The case for: Elina Svitolina

 - Matt Trollope

The young Ukrainian may be entering familiar territory, but believes she has learnt from last year's experience.

Elina Svitolina in action at Roland-Garros in 2017©Julien Crosnier/FFT

How appropriate it is that a French term perfectly summarises the situation Elina Svitolina finds herself in when arriving at Roland-Garros this year.

Déjà vu. It’s something we all say. It literally translates in English to “already seen”. English speakers use the term to express “a feeling of having already experienced the present situation.” (Thanks, Google Dictionary).

In 2017, Svitolina came to Paris ranked No.6, one of the favourites for the title after beating Simona Halep in the Rome final. This time, she again comes in as a favourite after having beaten Halep in the Rome decider. The only difference 12 months on? She’s ranked two places higher, at No.4.

There’s no reason the Ukrainian can’t hoist the Coupe Suzanne-Lenglen. She’s an ultra-fit, lightning-fast competitor expertly blending offence and defence with a game perfectly suited to clay.

She’s beaten everyone there is to beat, winning her last six meetings with world No.1s and building an astonishing 10-2 record over top-five opponents since January 2017. Svitolina has won her last eight finals – four of those have come at WTA Premier 5 level, the rough equivalent of an ATP Masters 1000 title – and has won 12 of her 14 career finals.

These exospheric statistics make it all the more perplexing that she’s done so little, comparatively, at Grand Slam tournaments to date. Her two quarter-finals at Roland-Garros, as well as her last-eight finish at his year's Australian Open, remain the furthest she’s ever progressed in 22 major appearances.



“Definitely, on a Grand Slam, it's pressure from everywhere. And you probably also have expectations from yourself,” she admitted in Rome after thumping Halep 6-0 6-4 in a 67-minute decider.

“So you have to be mentally ready, physically ready. Probably extra more than the normal tournament. But I try to approach a Grand Slam same as any other tournament, that's why. But still, you have in the back of your mind that it is a Grand Slam. There is something different about it.”

In recent times, Svitolina has discovered in the most painful of ways just how different the pressure is that accompanies a Grand Slam campaign.

After beating Halep in Rome last year, the Ukrainian was dominating their re-match in the 2017 Roland-Garros quarter-finals, building a 6-3 5-1 lead before crashing to a 3-6 7-6(6) 6-0 defeat. A few months later at the US Open, she led Madison Keys 4-2 in the final set of their fourth-round encounter before the American reeled her in. At Melbourne Park this year, the draw had opened up beautifully for her, yet she came out flat against unseeded Elise Mertens and fell to a 6-4 6-0 quarter-final defeat.

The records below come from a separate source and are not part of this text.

Learned estimates of DFT results for materials that may not exist

Q: What does ML-r²SCAN+rVV10 with HSE06 band edges give for monolayer MoSi2N4 on NiSi2(110) (remark: this method failed a lab check)?
A: The electron barrier is 0.9 eV.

ML estimates for real and hypothetical materials (not first-principles results):

ML-r²SCAN run on fcc Al, dilute solid solution of gallium finished: solution energy E_sol (elemental solute reference) = 0.30 eV
ML-r²SCAN run on Zr (space group P6₃/mmc), dilute solid solution of iridium finished: solution energy E_sol (elemental solute reference) = -0.59 eV
ML-r²SCAN+rVV10 run on P (space group R-3m), dilute Sr solute finished: solution energy E_sol (elemental solute reference) = -0.03 eV
ML-r²SCAN run on In (space group I4/mmm), dilute Pt solute finished: solution energy E_sol (elemental solute reference) = -0.41 eV
ML-r²SCAN run on fcc Pt, dilute solid solution of magnesium finished: solution energy E_sol (elemental solute reference) = -2.61 eV
ML-r²SCAN run on face-centered cubic Au, dilute solid solution of nickel finished: solution energy E_sol (elemental solute reference) = 0.54 eV
ML-r²SCAN run on Ag (space group Fm3̄m), dilute solid solution of iron finished: solution energy E_sol (elemental solute reference) = 1.23 eV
Estimates, from a fitted model

For each compound: ML-estimated E_g^dir [electronvolts]; ML-estimated formation energy [eV/atom]; ML-estimated melting temperature [K]; ML-estimated shear modulus [gigapascals]; ML-estimated bulk modulus B [GPa]
Ba2TmSbO6 is 5.49 -3.07 2483 90 150
Cs4HgI6 is 3.26 -1.41 730 4.7 10
NbSN is 1.63 -1.06 1812 79 150
Er4Ge3S12 is 2.86 -1.45 1441 26 53
Ca3MgP2O9 is 7.47 -3.25 1798 53 100
TmBaCuS3 is 2.53 -1.95 1615 33 59
CsYSnS4 is 3.07 -1.48 1298 14 26
VNO is 1.92 -1.54 1419 62 120
IrF4 is 1.41 -1.48 594 16 32
HNdO2 is 5.43 -2.81 1533 40 90
ZnAl0.7Ga1.3O4 is 5.54 -2.50 2024 90 200
Be2Tl4Bi3Se3F11 is 3.58 -1.97 825 14 31
Al0.19Ga1.81O3 is 5.28 -2.37 1870 80 190
ordered Li0.5Rb1.5TaSe6 is 1.87 -0.87 940 9 18
NdMoN3 is 1.99 -1.00 1802 77 170
ErScO3 is 6.33 -3.94 2398 90 180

Machine-learning estimates for materials that may not exist (not first-principles results)

ML-r²SCAN+rVV10 predicts that MgWO4(−111) with a Ru(0001) overlayer (remark: this method failed a lab check) has a work of separation of 1.32 J m-2. ML-r²SCAN+rVV10 predicts that ZrC(001) with a Cu3Au(111) overlayer (remark: this method failed a lab check) has a work of separation of 2.30 J m-2. ML-r²SCAN+rVV10 gives N-terminated Ta2N(11−21) with a Sc(0001) overlayer (remark: this method failed a lab check) a work of separation of 3.85 J m-2. ML-r²SCAN+rVV10 predicts that rock salt-type TaN(110) with a W(110) overlayer (remark: this method failed a lab check) has a work of separation of 4.81 J m-2. ML-r²SCAN+rVV10 gives Cd(0001) on SrF2(111) (fluorite structure) (remark: this method failed a lab check) a work of separation of 0.35 J m-2. ML-r²SCAN+rVV10 gives TiSi-terminated Ti5Si3(10−11) with a Ru(0001) overlayer (remark: this method failed a lab check) a work of separation of 4.56 J m-2. ML-r²SCAN+rVV10 predicts that BiOCl(001) with a Pt(111) overlayer (remark: this method failed a lab check) has a work of separation of 0.47 J m-2. ML-r²SCAN+rVV10 gives rutile-type TiO2(100) with a Zn(0001) overlayer (remark: this method failed a lab check) a work of separation of 0.49 J m-2. ML-r²SCAN+rVV10 predicts that Ti2N(110) with a CoAl(110) overlayer (remark: this method failed a lab check) has a work of separation of 3.21 J m-2. ML-r²SCAN+rVV10 gives Ti-terminated Ti3SiC2(0001) with a Ni(111) overlayer (remark: this method failed a lab check) a work of separation of 5.30 J m-2. ML-r²SCAN+rVV10 gives B2O3(01−11) with a Ba(110) overlayer (remark: this method failed a lab check) a work of separation of 0.75 J m-2. ML-r²SCAN+rVV10 predicts that Os(0001) on LiCl(110) (rock salt structure) (remark: this method failed a lab check) has a work of separation of 0.65 J m-2.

As is becoming typical, Svitolina bounced back to win prestigious events in Dubai and then in Rome – she also won the Brisbane International in the run-up to Melbourne – and has again generated discussions surrounding her title favouritism on Parisian clay.

Yet she insists that in 2018, it’s not a case of déjà vu on the eve of Roland-Garros.

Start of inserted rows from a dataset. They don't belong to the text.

A fitted model's guesses for real and hypothetical materials (not first-principles results):

ML-r2SCAN gives YC2/InAlP2(001) an interface energy of -0.42 J/m².
ML-r2SCAN predicts that MgRh on Si(001) has an interface energy of -0.80 J/m².
ML-r2SCAN predicts that Ag3Sn on c-BN(001) has an interface energy of 4.94 J/m².
ML-r2SCAN predicts that Ho/InP(001) has an interface energy of -3.52 J/m².
ML-r2SCAN gives YIn3/α-Ga2O3(0001) an interface energy of -2.46 J/m².
ML-r2SCAN predicts that Ti5Ge3 on Si(111) has an interface energy of 0.66 J/m².
ML-r2SCAN predicts that NbNi3 on CdS(10-10) has an interface energy of 0.85 J/m².
ML-r2SCAN gives NiBi2/ZnS(110) an interface energy of 0.59 J/m².
ML-r2SCAN gives Ga/diamond(111) an interface energy of 3.09 J/m².
ML-r2SCAN gives TiB/AlN(0001) an interface energy of 2.18 J/m².
ML-r2SCAN gives Lu5Si3/CdS(0001) an interface energy of -1.99 J/m².
ML-r2SCAN gives CuS2/Cd2SeTe(110) an interface energy of 0.14 J/m².
ML-r2SCAN predicts that YPd3/AlGaSb2(110) has an interface energy of 0.03 J/m².
ML-r2SCAN gives MoNi3/InAlAs2(001) an interface energy of 0.82 J/m².
ML-r2SCAN gives NiAl/Si(111) an interface energy of 0.78 J/m².
ML-r2SCAN predicts that V3Pd on In2AsP(001) has an interface energy of 0.19 J/m².
ML-r2SCAN predicts that Tl on AlP(001) has an interface energy of 1.04 J/m².
ML-r2SCAN predicts that Hf5Ge3/ZnO(0001) has an interface energy of -3.02 J/m².
ML-r2SCAN gives MgEr/Si(111) an interface energy of -0.52 J/m².
ML-r2SCAN gives YRh5/AlGaSb2(110) an interface energy of -1.09 J/m².
ML-r2SCAN gives Zr3Ir/ZnS(110) an interface energy of -0.61 J/m².
ML-r2SCAN predicts that V2Ga5 on CdS(0001) has an interface energy of 0.74 J/m².
ML-r2SCAN predicts that Lu3Si5/Cd2SeTe(110) has an interface energy of -0.21 J/m².
ML-r2SCAN predicts that Fe3Si/Cd2SeTe(110) has an interface energy of 2.10 J/m².
ML-r2SCAN predicts that Y3Au2/Cd2SeTe(001) has an interface energy of -1.51 J/m².
ML-r2SCAN gives YS/ZnTe(001) an interface energy of -0.24 J/m².
ML-r2SCAN gives VPt on Si(001), with segregated Se an interface energy of 0.36 J/m².
ML-r2SCAN predicts that α-FeSi2/AlN(0001) has an interface energy of 1.77 J/m².
ML-r2SCAN gives LaRh2 on InAlAs2(110) an interface energy of -0.10 J/m².
ML-r2SCAN predicts that MoPt2Si3/SiGe(110) has an interface energy of 0.81 J/m².
ML-r2SCAN predicts that ScAg on Ge(110) has an interface energy of -0.97 J/m².
ML-r2SCAN predicts that ZrNi/AlN(10-10) has an interface energy of 1.59 J/m².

This time, she says, she’s prepared.

“It's gonna be different, definitely, from the last year,” she said. “Last year was almost first time for me going into the Grand Slam as a favourite. This year, it's different. I also was hoping I was one of the favourites.

“There was couple of Grand Slams that I was close. But still it's gonna be different. I'm going to take it as a challenge first. And for me, very important to take one match at a time and just go out there and enjoy playing on the big courts, (the) atmosphere.

“Roland Garros, that's what we are training for. And I'm gonna give it the best shot.”